Objects in a 3D scene and the scene itself are sequentially converted, or transformed, through five coordinate systems when proceeding through the 3D pipeline. A brief overview of these coordinate systems is given below.

The Local Coordinate System or Model Space is where each model is defined in its own coordinate system. The origin is some point in or on the model such as at a vertex of the cube model shown in Figure 1.

Figure 1

The World Coordinate System or World Space is where models are placed and orientated in the actual 3D world. Models normally undergo rotation and translation transformations when moving from their local to the world coordinate system.

The View or Camera Coordinate system (View or Camera Space) is a coordinate system defined relative to a virtual camera or eye that is located in world space. The view camera is positioned by the user or application at some point in the 3D world coordinate system. The world space coordinate system is transformed such that the camera becomes the origin of the coordinate system, with the camera looking straight down it’s z-axis into the scene. Whether z values are increasing or decreasing as an observer looks into the scene away from the camera is up to the programmer.

A view volume is created by a projection, which as the name suggests, projects the scene onto a window in front of the camera. The shape of the view volume is either rectangular (called a parallel or orthogonal projection), or a pyramidal (called a perspective projection), and this latter volume is called the view frustum. The view volume defines what the camera will see, but just as importantly it defines what the camera will not see. Many objects and parts of the world can be discarded at this stage of the pipeline thus preventing much wasted processing of objects that will not appear on the window.

Figure 2

The frustum looks like an pyramid with its top cut off as shown in Figure 2. The top of the frustum is called the near (or front) clipping plane and the back is called the far (or back) clipping plane. The entire rendered 3D scene must fit between the near and far clipping planes, and also be bounded by the sides and top of the frustum. If triangles of the model (or parts of the world space) fall outside the frustum, they should be discarded and not be processed further. Similarly, if a triangle is partly inside and partly outside the frustum, the external portion should be clipped off at the frustum boundary and not processed further. Objects (or parts of objects) inside the view frustum will be processed further by the graphics pipeline. Although the view space frustum has clipping planes, clipping is normally performed when the frustum is transformed into clip space.
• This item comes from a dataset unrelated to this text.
after them."], "sort": "exchange of its dmpd with the face's O–H", "lengths_at_its_top_Å": {"O–H, parting": 0.97, "H–C, forming": 2.01, "Ru–O, forming": 2.96}, "barrier_eV": {"r²SCAN+rVV10": 1.35, "rev-vdW-DF2": 1.28, "optB88-vdW": 1.32, "HSE06-D3(BJ)": 1.36, "ωB97M-V": 1.49, "spread": "0.21 eV (16%)"}, "top_eV": {"r²SCAN+rVV10": 0.42, "rev-vdW-DF2": 0.5, "optB88-vdW": 0.17, "HSE06-D3(BJ)": 0.35, "ωB97M-V": 0.41, "spread": "0.33 eV (79%)"}, "reaction_energy_with_the_by_product_in_the_gas_eV": {"r²SCAN+rVV10": 1.01, "rev-vdW-DF2": 0.98, "optB88-vdW": 0.74, "HSE06-D3(BJ)": 0.87, "ωB97M-V": 0.95, "spread": "0.27 eV (27%)"}, "desorption_barrier_of_the_by_product_eV": {"r²SCAN+rVV10": 1.65, "rev-vdW-DF2": 1.47, "optB88-vdW": 1.64, "HSE06-D3(BJ)": 1.39, "ωB97M-V": 1.52, "spread": "0.26 eV (16%)"}, "vibrations": "calculated", "log10_prefactor_per_second_at_250_C": 13.5, "notes_on_the_results": {"doubts": ["Its saddle is very loose, or another motion's."]}}, "log10_rate_of_the_fastest_reaction_per_site_per_second": {"r²SCAN+rVV10": [-6.6, -5.3, -4.6], "rev-vdW-DF2": [-7.3, -6.1, -5.2], "optB88-vdW": [-3.5, -2.9, -2.5], "HSE06-D3(BJ)": [-5.6, -4.6, -4.0], "ωB97M-V": [-6.3, -5.2, -4.5], "spread": [3.8, 3.2, 2.7]}}}, "inhibitor_on_the_clean_surfaces": {"Ru(0001)": {"cell": "1.01 nm², 64 atoms before the gas, 3×3 k-points and 540 eV", "whole_molecule": {"held_by": "4 bonds between its C and the face's Ru, 2 bonds between its O and the face's Ru and 1 bond between its H and the face's Ru", "shortest_distances_Å": {"its C to the face's Ru": 2.18, "its O to the face's Ru": 2.11, "its H to the face's Ru": 1.83}, "its_most_stretched_bond": "C–H, by 9%", "bader_charge_of_the_bound_molecule_e": -0.6, "binding_energy_eV": {"r²SCAN+rVV10": -2.17, "rev-vdW-DF2": -1.67, "optB88-vdW": -1.52, 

[3.871, 11.658, 10.208], [4.035, 7.885, 10.343], [7.757, -0.033, 10.35], [3.951, 3.996, 10.517], [7.789, 7.772, 10.645], [-0.036, 4.158, 10.657], [4.933, 6.014, 11.56], [4.603, 1.765, 11.422], [7.074, 1.887, 11.482], [3.82, 9.822, 11.703], [5.629, 10.717, 13.151], [7.433, 5.976, 12.16], [-0.431, 8.815, 12.728], [1.963, 5.304, 12.807], [1.952, 1.39, 12.851], [0.06, 11.586, 12.675], [3.441, 3.308, 12.889], [0.283, 3.362, 13.031], [1.716, 9.931, 12.93], [5.753, 4.032, 13.685], [5.843, 1.64, 13.624], [4.099, 5.829, 13.889], [5.922, 7.318, 13.807], [0.092, 5.338, 14.636], [0.139, 1.416, 14.724], [1.909, 11.436, 14.861], [7.712, 9.987, 14.939], [2.412, 7.098, 15.623], [2.129, 4.354, 15.323], [3.632, 1.776, 15.302], [7.718, 7.534, 15.288], [7.028, 3.402, 15.668], [4.962, 7.55, 15.992], [4.358, 10.125, 15.498], [4.886, 4.898, 16.3], [1.129, 1.55, 16.898], [6.491, 9.809, 17.117], [3.019, 8.952, 17.561], [1.122, 10.706, 17.486], [4.125, 0.146, 17.45], [3.506, 3.126, 17.621], [6.415, 1.426, 17.53], [0.916, 4.172, 17.631], [6.99, 7.208, 17.674], [4.942, 4.453, 19.574], [4.997, 10.292, 19.428], [7.324, 5.461, 19.546], [7.33, -0.249, 19.445], [5.233, 7.731, 19.488], [5.164, 1.868, 19.69], [2.371, 4.809, 19.692], [2.46, 10.701, 19.714], [2.661, 7.339, 19.539], [2.603, 1.509, 19.544], [0.408, 8.684, 19.412], [0.256, 2.582, 19.634], [4.171, 5.913, 21.72], [4.21, -0.002, 21.641], [6.606, 7.061, 21.595], [6.683, 1.12, 21.633], [0.982, 4.139, 21.74], [1.065, 9.855, 21.735], [6.269, 3.732, 21.714], [6.358, 9.656, 21.602],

Clip Space is similar to View Space, but the frustum is now transformed into a cube shape, with the x, y and z coordinates of a scene being normalised, typically to a range between –1 and 1. This transformation greatly simplifies clipping calculations.

Screen Space is where the 3D image is converted into 2D screen coordinates for 2D display. Note that the z coordinate is still retained by the graphics systems for depth and hidden surface removal calculations. The final phase of the process is the conversion of the scene into pixels, this being called rasterisation.

The Four Primary Transforms

In a computer game the position and orientation of objects change from frame to frame to create the illusion of movement. In a 3D world, objects can be moved or manipulated using four operations broadly referred to as transforms; these transforms will be presented below. The transforms are performed on the vertices of an object using different types of transformation matrices. All of these transform operations are affine: an affine transformation preserves parallelism of lines, though distance between points can change. These transforms are used when moving objects within a particular coordinate system or space, or when changing between spaces.

1. Translation: This is the movement or translation of an object along any of the three axes to move that object to a new location. The translation matrix is shown below where Tx, Ty and Tz are the translation components along the x, y and z axes respectively.

Rotation: This is the rotation of an object around one of it’s axes. In the simplest case, where the object to be rotated is positioned at the origin of the coordinate system, the multiplication of each vertex of the model by the rotation matrix will produces the new coordinates for that vertex. If an object is it to be rotated around more than one axis (x, y, and/or z) simultaneously, the ordering of the rotation calculations is important, as different ordering can produce different visual results. The rotation matrix for each axes is given below.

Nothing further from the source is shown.